> [Excerpt provided]
######
BC Supreme Court Confrims Strict Adherence Necessary to Trigger Rule 37B

Reasons for judgement were released this week by the BC Supreme Court confirming that strict adherence to the requirements of Rule 37B are necessary for a pre-trial settlement offer to trigger costs consequences. In this week’s case (Wormell v. Hagen) the Third Party to the lawsuit made a pre trial offer stating “the Third Party offers to settle the Defendant’s claim(s) for any contribution or relief from the Third Party in this proceeding on the following terms: Dismissal of the Third Party Notice; and costs in accordance with Rule 37(22) and (37)”

After trial the Defendant’s claims against the third party were dismissed.  The Third Party brought an application for double costs under Rule 37B as they beat their pre-trial settlement offer.  Mr. Justice Goepel refused to order double costs holding that the pre-trial settlement offer did not comply with the strict requirements of Rule 37B thereby giving the Court no authority under the Rule.

Mr. Justice Goepel reasoned as follows:

[5] Rule 37 was repealed by B.C. Reg. 130/2008, effective July 1, 2008.  At that time Rule 37 was replaced by Rule 37(b) which provides that:

37B(1) In this rule, “offer to settle” means

(a)      an offer to settle made and delivered before July 2, 2008 under Rule 37, as that rule read on the date of the offer to settle, and in relation to which no order was made under that rule,

(b)      an offer of settlement made and delivered before July 2, 2008 under Rule 37A, as that rule read on the date of the offer of settlement, and in relation to which no order was made under that rule, or

(c)      an offer to settle, made after July 1, 2008, that

(i)         is made in writing by a party to a proceeding,

(ii)        has been delivered to all parties of record, and

(iii)       contains that following sentence: “The … [name of the party making the offer]… reserves the right to bring this offer to the attention of the court for consideration in relation to costs after the court has rendered judgment on all other issues in this proceeding.” [B.C. Reg. 130/2008, s. 1]

[6] The offer served by Mr. Moses on the defendant does not contain the wording required in Rule 37B(1)(c)(iii)…

[7] In Lau v. Rai, 2009 BCSC 696, Powers J. considered the effect of a non-compliant offer and held that a non-compliant offer did not constitute an “offer to settle” as defined under Rule 37B.
######
> [Work to be completed]
According to the excerpt about Rule 37B, which judge refused to order double costs?
######
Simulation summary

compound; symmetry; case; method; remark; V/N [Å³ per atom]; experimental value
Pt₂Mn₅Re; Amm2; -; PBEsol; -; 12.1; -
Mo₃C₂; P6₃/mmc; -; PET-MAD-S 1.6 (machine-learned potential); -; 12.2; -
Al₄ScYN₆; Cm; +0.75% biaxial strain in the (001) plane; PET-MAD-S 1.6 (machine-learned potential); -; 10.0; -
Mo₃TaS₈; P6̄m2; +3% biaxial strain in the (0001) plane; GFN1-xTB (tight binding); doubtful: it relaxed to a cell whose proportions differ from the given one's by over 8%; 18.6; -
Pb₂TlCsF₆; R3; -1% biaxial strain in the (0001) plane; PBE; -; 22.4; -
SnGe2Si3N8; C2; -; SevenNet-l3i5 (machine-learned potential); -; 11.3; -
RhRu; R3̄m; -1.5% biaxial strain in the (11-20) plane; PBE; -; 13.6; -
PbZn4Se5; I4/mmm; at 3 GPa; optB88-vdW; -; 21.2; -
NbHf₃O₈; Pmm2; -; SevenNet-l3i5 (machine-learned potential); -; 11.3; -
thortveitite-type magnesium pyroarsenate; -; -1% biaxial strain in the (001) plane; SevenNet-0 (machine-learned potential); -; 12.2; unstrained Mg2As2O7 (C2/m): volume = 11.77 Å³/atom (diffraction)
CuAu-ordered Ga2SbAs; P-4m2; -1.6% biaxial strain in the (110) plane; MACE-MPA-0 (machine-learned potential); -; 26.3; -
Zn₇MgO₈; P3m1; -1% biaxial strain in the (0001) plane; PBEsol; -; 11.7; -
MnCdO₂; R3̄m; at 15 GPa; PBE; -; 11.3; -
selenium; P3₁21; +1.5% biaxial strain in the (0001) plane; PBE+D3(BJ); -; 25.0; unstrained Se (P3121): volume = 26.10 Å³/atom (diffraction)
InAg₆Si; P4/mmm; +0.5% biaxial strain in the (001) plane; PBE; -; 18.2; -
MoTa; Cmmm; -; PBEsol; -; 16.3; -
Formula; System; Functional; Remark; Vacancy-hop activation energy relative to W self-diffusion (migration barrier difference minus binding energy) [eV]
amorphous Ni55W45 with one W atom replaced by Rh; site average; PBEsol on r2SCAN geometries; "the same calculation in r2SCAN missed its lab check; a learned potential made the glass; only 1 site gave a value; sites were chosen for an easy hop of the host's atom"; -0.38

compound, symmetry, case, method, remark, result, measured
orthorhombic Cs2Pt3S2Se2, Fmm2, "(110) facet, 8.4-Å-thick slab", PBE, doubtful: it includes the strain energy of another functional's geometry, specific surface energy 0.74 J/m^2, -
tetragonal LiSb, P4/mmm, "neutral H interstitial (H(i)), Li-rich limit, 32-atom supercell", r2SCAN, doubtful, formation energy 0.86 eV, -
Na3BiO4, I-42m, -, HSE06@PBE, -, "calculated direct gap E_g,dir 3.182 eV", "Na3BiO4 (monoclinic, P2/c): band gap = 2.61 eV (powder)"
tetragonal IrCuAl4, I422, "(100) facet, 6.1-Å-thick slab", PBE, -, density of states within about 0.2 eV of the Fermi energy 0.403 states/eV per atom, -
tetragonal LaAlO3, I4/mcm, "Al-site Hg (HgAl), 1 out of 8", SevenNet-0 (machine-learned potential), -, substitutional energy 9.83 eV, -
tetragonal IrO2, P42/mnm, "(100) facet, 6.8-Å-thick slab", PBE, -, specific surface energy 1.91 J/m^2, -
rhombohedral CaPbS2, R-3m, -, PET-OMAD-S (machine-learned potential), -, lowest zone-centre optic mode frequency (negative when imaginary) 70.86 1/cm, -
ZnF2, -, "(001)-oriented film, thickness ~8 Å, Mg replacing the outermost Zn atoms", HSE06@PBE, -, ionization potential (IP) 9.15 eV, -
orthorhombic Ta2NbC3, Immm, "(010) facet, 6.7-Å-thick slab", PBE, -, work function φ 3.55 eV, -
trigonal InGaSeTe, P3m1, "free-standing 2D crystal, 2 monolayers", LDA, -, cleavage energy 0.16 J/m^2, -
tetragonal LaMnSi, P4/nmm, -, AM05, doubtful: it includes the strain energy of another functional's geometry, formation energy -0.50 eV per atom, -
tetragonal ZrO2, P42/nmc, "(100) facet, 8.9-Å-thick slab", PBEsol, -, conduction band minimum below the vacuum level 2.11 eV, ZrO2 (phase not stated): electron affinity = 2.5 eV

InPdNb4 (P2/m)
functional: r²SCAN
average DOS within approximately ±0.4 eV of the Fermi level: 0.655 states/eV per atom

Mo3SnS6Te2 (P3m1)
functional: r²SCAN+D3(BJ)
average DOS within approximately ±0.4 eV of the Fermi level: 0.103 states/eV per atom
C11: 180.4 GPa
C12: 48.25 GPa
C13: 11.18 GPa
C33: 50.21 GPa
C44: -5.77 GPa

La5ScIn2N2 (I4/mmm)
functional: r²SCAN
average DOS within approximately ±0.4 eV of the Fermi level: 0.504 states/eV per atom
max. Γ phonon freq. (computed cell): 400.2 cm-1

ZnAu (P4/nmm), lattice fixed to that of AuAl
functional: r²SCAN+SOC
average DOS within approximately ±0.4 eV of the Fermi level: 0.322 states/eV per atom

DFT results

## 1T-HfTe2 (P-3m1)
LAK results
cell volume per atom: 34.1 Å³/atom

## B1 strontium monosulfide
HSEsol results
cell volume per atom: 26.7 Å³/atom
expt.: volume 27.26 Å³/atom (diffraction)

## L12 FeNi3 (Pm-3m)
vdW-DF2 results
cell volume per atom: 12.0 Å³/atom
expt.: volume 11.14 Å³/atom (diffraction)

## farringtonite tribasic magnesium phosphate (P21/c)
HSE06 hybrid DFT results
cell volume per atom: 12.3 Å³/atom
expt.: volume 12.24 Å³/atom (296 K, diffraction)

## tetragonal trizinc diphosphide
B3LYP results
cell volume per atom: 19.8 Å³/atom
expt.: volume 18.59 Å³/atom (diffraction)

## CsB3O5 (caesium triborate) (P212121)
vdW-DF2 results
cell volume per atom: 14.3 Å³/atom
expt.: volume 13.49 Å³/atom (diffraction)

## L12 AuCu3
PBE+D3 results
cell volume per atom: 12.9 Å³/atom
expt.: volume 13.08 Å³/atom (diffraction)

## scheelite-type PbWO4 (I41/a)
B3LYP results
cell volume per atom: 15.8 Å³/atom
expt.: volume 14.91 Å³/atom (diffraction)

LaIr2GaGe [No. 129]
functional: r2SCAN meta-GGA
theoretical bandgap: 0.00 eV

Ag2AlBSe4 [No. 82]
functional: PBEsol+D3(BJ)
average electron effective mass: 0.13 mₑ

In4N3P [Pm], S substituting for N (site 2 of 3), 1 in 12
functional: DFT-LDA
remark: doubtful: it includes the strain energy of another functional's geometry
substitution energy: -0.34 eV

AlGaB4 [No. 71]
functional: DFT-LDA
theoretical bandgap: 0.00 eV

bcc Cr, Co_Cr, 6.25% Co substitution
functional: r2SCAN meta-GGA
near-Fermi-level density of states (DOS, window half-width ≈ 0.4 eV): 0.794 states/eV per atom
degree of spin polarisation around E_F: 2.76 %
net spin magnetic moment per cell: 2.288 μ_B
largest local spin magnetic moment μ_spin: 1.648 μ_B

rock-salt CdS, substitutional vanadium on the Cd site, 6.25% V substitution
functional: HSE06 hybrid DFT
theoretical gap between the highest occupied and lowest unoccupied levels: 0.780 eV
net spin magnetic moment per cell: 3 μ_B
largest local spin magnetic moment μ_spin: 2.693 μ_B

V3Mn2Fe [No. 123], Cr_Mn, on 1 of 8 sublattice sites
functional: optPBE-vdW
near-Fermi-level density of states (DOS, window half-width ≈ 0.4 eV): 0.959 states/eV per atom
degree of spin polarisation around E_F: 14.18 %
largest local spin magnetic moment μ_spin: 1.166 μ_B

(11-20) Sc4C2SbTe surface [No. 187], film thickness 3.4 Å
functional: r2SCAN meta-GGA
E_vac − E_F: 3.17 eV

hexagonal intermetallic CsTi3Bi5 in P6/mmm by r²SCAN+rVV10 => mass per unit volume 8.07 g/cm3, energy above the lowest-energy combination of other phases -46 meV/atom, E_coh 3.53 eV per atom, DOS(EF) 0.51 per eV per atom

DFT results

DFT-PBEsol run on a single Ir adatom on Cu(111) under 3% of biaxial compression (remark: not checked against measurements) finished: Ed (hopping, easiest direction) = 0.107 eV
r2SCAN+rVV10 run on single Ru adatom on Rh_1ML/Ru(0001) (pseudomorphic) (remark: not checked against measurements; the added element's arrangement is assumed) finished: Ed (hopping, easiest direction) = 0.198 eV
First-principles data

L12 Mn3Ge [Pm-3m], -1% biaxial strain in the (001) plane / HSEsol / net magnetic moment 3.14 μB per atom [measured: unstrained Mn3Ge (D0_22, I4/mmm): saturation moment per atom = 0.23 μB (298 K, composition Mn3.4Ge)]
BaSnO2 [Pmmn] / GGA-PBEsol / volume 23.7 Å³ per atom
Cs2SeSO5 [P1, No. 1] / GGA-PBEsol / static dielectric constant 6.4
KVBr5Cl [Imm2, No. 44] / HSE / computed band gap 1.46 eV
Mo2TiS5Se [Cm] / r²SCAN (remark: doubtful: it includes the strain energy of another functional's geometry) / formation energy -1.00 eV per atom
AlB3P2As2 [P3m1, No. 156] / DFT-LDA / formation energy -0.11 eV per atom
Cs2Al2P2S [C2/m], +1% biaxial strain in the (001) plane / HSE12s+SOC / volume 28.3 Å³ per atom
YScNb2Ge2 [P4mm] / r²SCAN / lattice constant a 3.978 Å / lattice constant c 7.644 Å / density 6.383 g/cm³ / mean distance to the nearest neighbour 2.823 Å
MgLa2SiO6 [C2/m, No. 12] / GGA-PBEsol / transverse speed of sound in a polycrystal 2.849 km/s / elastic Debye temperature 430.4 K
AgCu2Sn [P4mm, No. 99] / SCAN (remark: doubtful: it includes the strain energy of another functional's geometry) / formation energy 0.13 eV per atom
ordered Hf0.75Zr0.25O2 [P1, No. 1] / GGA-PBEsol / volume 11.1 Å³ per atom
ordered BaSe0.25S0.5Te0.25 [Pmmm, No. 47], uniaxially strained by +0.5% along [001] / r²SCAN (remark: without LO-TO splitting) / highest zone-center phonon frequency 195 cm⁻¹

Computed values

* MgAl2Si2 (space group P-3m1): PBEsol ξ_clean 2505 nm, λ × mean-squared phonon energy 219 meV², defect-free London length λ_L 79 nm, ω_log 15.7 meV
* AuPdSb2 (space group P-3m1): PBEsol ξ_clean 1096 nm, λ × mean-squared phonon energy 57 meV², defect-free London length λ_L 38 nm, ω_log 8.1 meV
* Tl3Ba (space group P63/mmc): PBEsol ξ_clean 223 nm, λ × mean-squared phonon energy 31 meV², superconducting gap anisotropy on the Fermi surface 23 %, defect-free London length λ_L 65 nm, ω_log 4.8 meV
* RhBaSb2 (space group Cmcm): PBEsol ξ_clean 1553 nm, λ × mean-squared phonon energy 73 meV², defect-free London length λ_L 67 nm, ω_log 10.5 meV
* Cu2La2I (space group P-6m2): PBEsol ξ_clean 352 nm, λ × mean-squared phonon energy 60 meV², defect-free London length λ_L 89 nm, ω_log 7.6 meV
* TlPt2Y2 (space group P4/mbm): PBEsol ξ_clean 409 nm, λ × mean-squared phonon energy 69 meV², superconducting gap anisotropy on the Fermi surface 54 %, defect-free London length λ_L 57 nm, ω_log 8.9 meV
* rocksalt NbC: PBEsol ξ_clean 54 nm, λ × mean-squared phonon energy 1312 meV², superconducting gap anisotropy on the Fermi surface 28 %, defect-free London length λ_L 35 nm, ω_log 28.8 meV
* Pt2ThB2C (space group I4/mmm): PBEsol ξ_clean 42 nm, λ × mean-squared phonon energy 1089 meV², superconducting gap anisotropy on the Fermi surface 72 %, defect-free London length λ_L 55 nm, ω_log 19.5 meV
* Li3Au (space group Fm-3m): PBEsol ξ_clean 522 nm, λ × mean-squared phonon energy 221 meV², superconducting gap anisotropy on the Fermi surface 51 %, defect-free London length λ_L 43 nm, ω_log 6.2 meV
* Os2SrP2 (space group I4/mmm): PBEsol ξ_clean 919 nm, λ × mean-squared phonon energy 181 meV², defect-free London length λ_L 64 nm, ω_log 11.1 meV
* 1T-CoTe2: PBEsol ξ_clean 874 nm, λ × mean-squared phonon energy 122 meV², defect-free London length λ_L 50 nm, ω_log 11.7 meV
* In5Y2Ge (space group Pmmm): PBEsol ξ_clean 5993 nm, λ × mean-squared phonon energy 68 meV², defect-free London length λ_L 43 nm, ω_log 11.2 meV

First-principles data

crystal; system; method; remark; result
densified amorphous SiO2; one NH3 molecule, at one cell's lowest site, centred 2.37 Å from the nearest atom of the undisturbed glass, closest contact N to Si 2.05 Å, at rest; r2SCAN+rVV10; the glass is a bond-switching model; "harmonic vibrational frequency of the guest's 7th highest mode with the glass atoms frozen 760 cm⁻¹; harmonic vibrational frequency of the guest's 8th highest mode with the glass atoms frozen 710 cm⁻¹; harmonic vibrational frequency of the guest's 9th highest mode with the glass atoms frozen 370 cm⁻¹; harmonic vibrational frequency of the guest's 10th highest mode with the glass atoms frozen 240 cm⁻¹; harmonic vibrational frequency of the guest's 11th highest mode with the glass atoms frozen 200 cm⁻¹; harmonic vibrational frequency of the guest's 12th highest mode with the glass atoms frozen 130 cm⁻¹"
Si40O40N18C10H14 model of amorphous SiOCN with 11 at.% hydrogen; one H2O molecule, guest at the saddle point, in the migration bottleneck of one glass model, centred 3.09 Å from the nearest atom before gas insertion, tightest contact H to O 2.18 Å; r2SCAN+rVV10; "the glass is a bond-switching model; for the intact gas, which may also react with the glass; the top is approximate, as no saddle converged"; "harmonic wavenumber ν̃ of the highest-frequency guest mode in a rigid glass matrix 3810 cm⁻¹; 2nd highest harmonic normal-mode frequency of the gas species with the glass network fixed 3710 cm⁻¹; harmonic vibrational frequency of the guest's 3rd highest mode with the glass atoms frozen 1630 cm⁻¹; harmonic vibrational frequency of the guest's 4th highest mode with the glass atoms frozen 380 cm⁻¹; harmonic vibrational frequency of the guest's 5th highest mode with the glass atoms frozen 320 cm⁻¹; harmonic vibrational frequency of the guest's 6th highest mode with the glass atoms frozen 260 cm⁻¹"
######
> [Answer space]
Mr. Justice Goepel.